Using the article on mobile chip power consumption, explain in one to three sentences why most companies measure power directly on a tablet or smartphone motherboard.

======== SELECTED PASSAGE ========

The ARM vs x86 Wars Have Begun: In-Depth Power Analysis of Atom, Krait & Cortex A15
by Anand Lal Shimpi on January 4, 2013 7:32 AM EST- Posted in
- Tablets
- Intel
- Samsung
- Arm
- Cortex A15
- Smartphones
- Mobile
- SoCs
Late last month, Intel dropped by my office with a power engineer for a rare demonstration of its competitive position versus NVIDIA's Tegra 3 when it came to power consumption. Like most companies in the mobile space, Intel doesn't just rely on device level power testing to determine battery life. In order to ensure that its CPU, GPU, memory controller and even NAND are all as power efficient as possible, most companies will measure power consumption directly on a tablet or smartphone motherboard.
The process would be a piece of cake if you had measurement points already prepared on the board, but in most cases Intel (and its competitors) are taking apart a retail device and hunting for a way to measure CPU or GPU power. I described how it's done in the original article:
Measuring power at the battery gives you an idea of total platform power consumption including display, SoC, memory, network stack and everything else on the motherboard. This approach is useful for understanding how long a device will last on a single charge, but if you're a component vendor you typically care a little more about the specific power consumption of your competitors' components.

======== DATASET CONTENT ========

"Si3–Si5", "group": "SiH₃, which leaves", "length_ang": 2.345, "bond_order": 0.96, "charge": 0.37}, {"atoms": "Si3–O2", "group": "O(Si)", "length_ang": 1.781, "bond_order": 0.53, "charge": -1.02, "hydrogen_bonds_accepted": 1, "angle_from_the_leaving_atom": 102}, {"atoms": "Si3–Si4", "group": "SiH₃", "length_ang": 2.348, "bond_order": 0.96, "charge": 0.34, "angle_from_the_leaving_atom": 117}, {"atoms": "Si3–F6", "group": "F", "length_ang": 2.022, "bond_order": 0.27, "charge": -0.66, "hydrogen_bonds_accepted": 1, "angle_from_the_leaving_atom": 84}, {"atoms": "Si3–H13", "group": "H", "length_ang": 1.48, "bond_order": 0.91, "charge": -0.16, "angle_from_the_leaving_atom": 117}], "other_changing_bonds": [{"atoms": "F6–H26", "length_ang": 1.508, "bond_order": 0.16}, {"atoms": "O7–H22", "length_ang": 1.18, "bond_order": 0.45}, {"atoms": "O9–H22", "length_ang": 1.244, "bond_order": 0.39}]}, {"point": "intermediate 1", "what": "an adduct", "molecules": "Si₄H₁₀OF⁻ + H₃O⁺ + 2 H₂O", "free_energy_at_25_C_kJ_per_mol": {"ωB97M-V": 43.6, "PBE0-D3(BJ)": 46.3, "r²SCAN-D4": 44.5, "LC-ωPBE-D3(BJ)": 44.2, "CCSD(T)": 58.1, "ωB97M-V in C-PCM": 57.3}, "energy_without_thermal_terms_by_ωB97M-V_kJ_per_mol": -12.1, "centre": "Si3", "centre's_charge": 0.75, "centre's_neighbours": [{"atoms": "Si3–Si5", "group": "SiH₃, which leaves", "length_ang": 2.354, "bond_order": 0.95, "charge": 0.34}, {"atoms": "Si3–O2", "group": "O(Si)", "length_ang": 1.924, "bond_order": 0.4, "charge": -0.99, "hydrogen_bonds_accepted": 1, "angle_from_the_leaving_atom": 91}, {"atoms": "Si3–Si4", "group": "SiH₃", "length_ang": 2.352, "bond_order": 0.95, "charge": 0.34, "angle_from_the_leaving_atom": 122}, {"atoms": "Si3–F6", "group": "F", "length_ang": 1.787, "bond_order": 0.41, "charge": -0.68, "hydrogen_bonds_accepted": 0, "angle_from_the_leaving_atom": 90}, {"atoms": "Si3–H13", "group": "H", "length_ang": 1.491, "bond_order": 0.89, "charge": -0.17, "angle_from_the_leaving_atom": 119}]}, {"point": "saddle 2", "what": "Between the two ends of its descents, Si3–Si5 breaks, H20 moves from O8 to Si5 and H25 moves from O9 to O8.", "unstable_mode_per_cm": "528i", "that_mode_mostly_changes": ["O9–H25", "O8–H25"], "free_energy_at_25_C_kJ_per_mol": {"ωB97M-V": 86.4, "PBE0-D3(BJ)": 90.0, "r²SCAN-D4": 84.0, "LC-ωPBE-D3(BJ)": 100.1, "CCSD(T)": 104.8, "ωB97M-V in C-PCM": 99.0}, "energy_without_thermal_terms_by_ωB97M-V_kJ_per_mol": 37.8, "centre": "Si3", "centre's_charge": 1.21, "centre's_neighbours": [{"atoms": "Si3–Si5", "group": "SiH₃, which leaves", "length_ang": 3.349, "bond_order": 0.12, "charge": -0.21}, {"atoms": "Si3–O2", "group": "O(Si)", "length_ang": 1.651, "bond_order": 0.72, "charge": -1.0, "hydrogen_bonds_accepted": 1, "angle_from_the_leaving_atom": 95}, {"atoms": "Si3–Si4", "group": "SiH₃", "length_ang": 2.342, "bond_order": 0.95, "charge": 0.34, "angle_from_the_leaving_atom": 78}, {"atoms": "Si3–F6", "group": "F", "length_ang": 1.648, "bond_order": 0.58, "charge": -0.6, "hydrogen_bonds_accepted": 0, "angle_from_the_leaving_atom": 159}, {"atoms": "Si3–H13", "group": "H", "length_ang": 1.477, "bond_order": 0.87, "charge": -0.17, "angle_from_the_leaving_atom": 60}], "other_changing_bonds": [{"atoms": "Si5–H20", "length_ang": 2.208, "bond_order": 0.21}, {"atoms": "O8–H20", "length_ang": 1.038, "bond_order": 0.65}, {"atoms": "O8–H25", "length_ang": 1.197, "bond_order": 0.43}, {"atoms": "O9–H25", "length_ang": 1.219, "bond_order": 0.41}]}, {"point": "the products' complex", "molecules": "Si₃H₇OF + SiH₄ + 3 H₂O", "free_energy_at_25_C_kJ_per_mol": {"ωB97M-V": -84.2, "PBE0-D3(BJ)": -51.9, "r²SCAN-D4": -66.4, "LC-ωPBE-D3(BJ)": -66.9, "CCSD(T)": -76.2, "ωB97M-V in C-PCM": -82.8}, "energy_without_thermal_terms_by_ωB97M-V_kJ_per_mol": -129.4, "centre": "Si3", "centre's_charge": 1.24, "centre's_neighbours": [{"atoms": "Si3–Si5", "group": "SiH₄, which leaves", "length_ang": 4.142, "bond_order": 0, "charge": 0.57}, {"atoms": "Si3–O2", "group": "O(Si)", "length_ang": 1.649, "bond_order": 0.73, "charge": -1.0, "hydrogen_bonds_accepted": 1}, {"atoms": "Si3–Si4", "group": "SiH₃", "length_ang": 2.344, "bond_order": 0.94, "charge": 0.34}, {"atoms": "Si3–F6", "group": "F", "length_ang": 1.645, "bond_order": 0.58, "charge": -0.6, "hydrogen_bonds_accepted": 0}, {"atoms": "Si3–H13", "group": "H", "length_ang": 1.473, "bond_order": 0.89, "charge": -0.17}], "imaginary_modes_counted_as_real_per_cm": ["16i"]}], "barrier": {"at_25_C_kJ_per_mol": {"ωB97M-V": 86.4, "PBE0-D3(BJ)": 90.0, "r²SCAN-D4": 84.0, "LC-ωPBE-D3(BJ)": 100.1, "CCSD(T)": 104.8, "ωB97M-V in C-PCM": 99.0}, "range_over_the_methods_kJ_per_mol": 20.8, "that_range_as_percent_of_ωB97M-V's_barrier": 24, "by_ωB97M-V_it_runs": "from the separate reactants to saddle 2", "its_parts_by_ωB97M-V_kJ_per_mol": {"energy_in_a_vacuum": 92.1, "the_continuum": -54.2, "zero_point_energy": -4.0, "thermal_enthalpy": -0.1, "minus_T_times_entropy": 52.6}, "the_same_rise_by_the_structures'_B3LYP-D4_kJ_per_mol": 105.1}, "rates": [{"celsius": 25, "barrier_by_ωB97M-V_kJ_per_mol": 86.4, "log10_of_the_rate_per_second_with_1_mol_per_L_of_etchant": {"ωB97M-V": -2.3, "PBE0-D3(BJ)": -3.0, "r²SCAN-D4": -1.9, "LC-ωPBE-D3(BJ)": -4.7, "CCSD(T)": -5.6, "ωB97M-V in C-PCM": -4.6}, "log10_of_the_dilute_rate_constant_from_the_separate_reactants_by_ωB97M-V_L_per_mol_s": -2.3}, {"celsius": 80, "barrier_by_ωB97M-V_kJ_per_mol": 96.4, "log10_of_the_rate_per_second_with_1_mol_per_L_of_etchant": {"ωB97M-V": -1.4, "PBE0-D3(BJ)": -1.9, "r²SCAN-D4": -1.0, "LC-ωPBE-D3(BJ)": -3.4, "CCSD(T)": -4.1, "ωB97M-V in C-PCM": -3.3}}], "net_reaction": {"about": "That bond's reaction with the neutral reagent, between separate molecules in the continuum with no explicit water, each at 1 mol/L but for water, which is pure. Against eight measured equilibria, ωB97M-V's net reactions are 28 kJ/mol (109%) too favourable for the four in which HF replaces a borate's OH, and 6 (47%) off on average for the rest. Against the NBS tables (Wagman et al., J. Phys. Chem. Ref. Data 11, Suppl. 2, 1982), ωB97M-V in SMD hydrates a lone HF 14 kJ/mol (43%) too weakly, and a water 4 kJ/mol (16%) too strongly, which by itself makes the side with HF too high.", "smiles": "F + [SiH3]O[SiH]([SiH3])[SiH3] >> F[SiH]([SiH3])O[SiH3] + [SiH4]", "free_energy_at_25_C_kJ_per_mol": {"ωB97M-V": -142.1, "PBE0-D3(BJ)": -117.6, "r²SCAN-D4": -135.6, "LC-ωPBE-D3(BJ)": -125.6, "CCSD(T)": -136.1, "ωB97M-V in C-PCM": -143.5}, "energy_without_thermal_terms_by_ωB97M-V_kJ_per_mol": -136.5}, "other_saddles_or_held_points": {"about": "These are the structures' own B3LYP-D4 energies, with no thermal terms, above the reactants' complex. None is on the paths above.", "list": [{"between": ["intermediate 1", "an intermediate with the bond broken and a new group on the centre"], "is_a_saddle": false, "energy_kJ_per_mol": 80.8, "changing_bonds_ang": ["Si–Si 3.82"]}]}, "starts_in_the_search": 8728, "series": ["SiH–SiH₃, with SiH₃ or OSiH₃ on the centre, in which what changes is the number of OSiH₃ groups on the centre", "SiH(OSiH₃)(SiH₃)–SiH₃ with each etchant"], "structures_ang": {"the separate cluster": ["Si -1.988 0.115 1.607", "O -0.361 0.259 1.408", "Si 0.910 0.146 0.347", "Si 0.977 -1.999 -0.621", "Si 0.717 1.803 -1.314", "H -2.421 -1.257 1.243", "H -2.692 1.095 0.742", "H -2.300 0.384 3.029", "H 2.152 0.371 1.133", "H 2.162 -2.101 -1.514", "H 1.068 -3.056 0.421", "H -0.248 -2.240 -1.430", "H 0.690 3.165 -0.717", "H -0.537 1.604 -2.089", "H 1.871 1.711 -2.247"], "the reactants' complex": ["Si 3.395 0.513 0.060", "O 1.824 0.110 0.427", "Si 1.076 -0.968 1.477", "Si -0.603 -2.132 0.313", "Si 0.235 0.245 3.305", "F -2.150 1.863 -0.066", "O -3.392 0.257 -1.969", "O -0.018 1.546 -1.123", "O -0.894 -0.073 -3.088", "H 4.118 -0.693 -0.410", "H 4.065 1.055 1.266", "H 3.341 1.535 -1.007", "H 2.112 -1.933 1.943", "H -0.089 -2.616 -0.995", "H -1.782 -1.262 0.076", "H -1.026 -3.298 1.133", "H 1.334 0.954 4.014", "H -0.754 1.248 2.832", "H -0.436 -0.680 4.257", "H -3.097 0.865 -1.259", "H -4.004 0.779 -2.510", "H -1.211 1.732 -0.482", "H 0.631 1.080 -0.553", "H -0.225 0.917 -1.869", "H -0.620 -0.998 -3.000", "H -1.830 -0.047 -2.772"], "saddle 1": ["Si 2.492 -1.852 -0.741", "O 1.640 -0.518 -0.318", "Si 0.300 -0.161 0.800", "Si -1.410 -1.242 -0.393", "Si 1.035 -1.184 2.778", "F -1.262 0.424 1.943", "O -1.347 2.566 -1.538", "O 0.855 1.324 -2.217", "O -2.082 2.501 0.770", "H 3.850 -1.826 -0.141", "H 2.629 -1.899 -2.220", "H 1.801 -3.088 -0.283", "H 0.503 1.300 0.675", "H -0.904 -1.984 -1.585", "H -2.443 -0.285 -0.881", "H -2.116 -2.232 0.469", "H 2.308 -1.942 2.603", "H 0.019 -2.145 3.290", "H 1.268 -0.175 3.849", "H 1.225 0.645 -1.602", "H -2.046 2.184 -2.095", "H -1.693 2.497 -0.412", "H -0.497 2.051 -1.748", "H 0.720 0.861 -3.058", "H -3.053 2.516 0.783", "H -1.793 1.664 1.271"], "intermediate 1": ["Si 1.253 0.764 -2.444", "O 0.830 0.258 -0.938", "Si 1.059 -1.547 -0.312", "Si 2.235 -0.805 1.585", "Si -1.270 -1.890 -0.286", "F 1.309 -3.225 0.251", "O -0.495 1.807 0.462", "O -2.776 2.032 -0.773", "O -1.029 0.728 2.773", "H 0.581 -0.044 -3.496", "H 0.838 2.183 -2.591", "H 2.721 0.666 -2.655", "H 1.811 -1.837 -1.566", "H 1.677 -1.406 2.831", "H 2.252 0.672 1.778", "H 3.658 -1.250 1.508", "H -1.637 -3.264 -0.733", "H -1.801 -1.750 1.104", "H -2.038 -0.930 -1.129", "H -1.201 -0.224 2.685", "H -0.677 1.380 1.363", "H 0.096 1.133 -0.130", "H -2.967 1.175 -1.190", "H -2.737 2.664 -1.509", "H -0.310 0.795 3.422", "H -1.385 1.915 -0.011"], "saddle 2": ["Si -1.181 -0.595 2.371", "O -1.237 0.207 0.913", "Si -0.832 1.662 0.247", "Si 0.019 1.489 -1.929", "Si 2.451 1.320 0.812", "F -2.295 2.397 0.056", "O -2.430 -1.473 -1.065", "O 1.275 -1.639 0.348", "O -0.048 -2.463 -1.496", "H -2.277 -0.090 3.232", "H 0.121 -0.359 3.030", "H -1.384 -2.031 2.090", "H -0.160 2.529 1.235", "H -1.104 1.661 -2.896", "H 0.991 2.585 -2.165", "H 0.657 0.182 -2.197", "H 3.928 0.988 0.645", "H 2.465 2.723 0.239", "H 2.458 1.668 2.290", "H 1.516 -0.629 0.362", "H -0.983 -2.087 -1.405", "H -2.199 -0.827 -0.367", "H -2.804 -0.946 -1.789", "H 2.118 -2.123 0.379", "H 0.635 -2.010 -0.593", "H 0.299 -2.140 -2.345"], "the products' complex": ["Si -0.517 -0.509 1.774", "O 0.140 -0.525 0.250", "Si 0.435 0.436 -1.057", "Si -0.257 2.664 -0.834", "Si 3.252 1.221 1.876", "F 2.078 0.476 -1.123", "O -2.295 0.419 -1.285", "O -0.230 -3.234 -0.716", "O -2.559 -2.258 -1.835", "H -0.316 0.821 2.392", "H -1.964 -0.811 1.687", "H 0.172 -1.554 2.562", "H 0.085 -0.288 -2.292", "H 0.904 3.555 -0.573", "H -0.912 3.104 -2.092", "H -1.216 2.793 0.292", "H 2.101 2.080 1.513", "H 4.336 1.382 0.879", "H 3.752 1.622 3.215", "H -2.445 -0.544 -1.452", "H -2.845 0.627 -0.516", "H 0.431 -3.533 -1.359", "H 0.108 -2.381 -0.385", "H 2.816 -0.195 1.926", "H -3.303 -2.693 -1.391", "H -1.750 -2.676 -1.452"]}, "run_times": ["search by a learned potential (OrbMol-v2) plus a model of solvation (26 atoms): 865 s on 32 vCPUs (AMD EPYC).", "convergence of saddles, with the descents to their ends, by B3LYP-D4 in C-PCM water, in PySCF, 5 runs (26 atoms): 535 to 2,414 s each on 8 vCPUs (AMD EPYC, Intel Xeon).", "relaxation of the lowest candidates by B3LYP-D4 in C-PCM water, in PySCF, 3 runs (26 atoms): 363 to 396 s each on 8 vCPUs (AMD EPYC).", "vibrations by B3LYP-D4 in C-PCM water, in PySCF, 6 runs (15 to 26 atoms): 179 to 930 s each on 16 vCPUs (AMD EPYC, Intel Xeon).", "search by a learned potential (OrbMol-v2) plus a model of solvation, 3 runs (11 to 15 atoms): 94 to 238 s each on 16 vCPUs (AMD EPYC).", "relaxation of the lowest candidates by B3LYP-D4 in C-PCM water, in PySCF, 5 runs (2 to 15 atoms): 12 to 197 s each on 4 vCPUs (AMD EPYC).", "vibrations by B3LYP-D4 in C-PCM water, in PySCF, 4 runs (2 to 12 atoms): 7 to 217 s each on 4 vCPUs (AMD EPYC).", "search by a learned potential (OrbMol-v2) plus a model of solvation, 2 runs (2 to 5 atoms): 11 to 16 s each on 4 vCPUs (AMD EPYC).", "def2-TZVPD single points in PySCF, in four functionals in SMD water, and in ωB97M-V also in C-PCM and a vacuum, 10 runs (2 to 26 atoms): 11 to 944 s each on 4 vCPUs (AMD EPYC)."]}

========

▸ **EXERCISE ANSWER**
Most companies measure power directly on the motherboard in order to ensure that the CPU, GPU, memory controller and even NAND are all as power efficient as possible.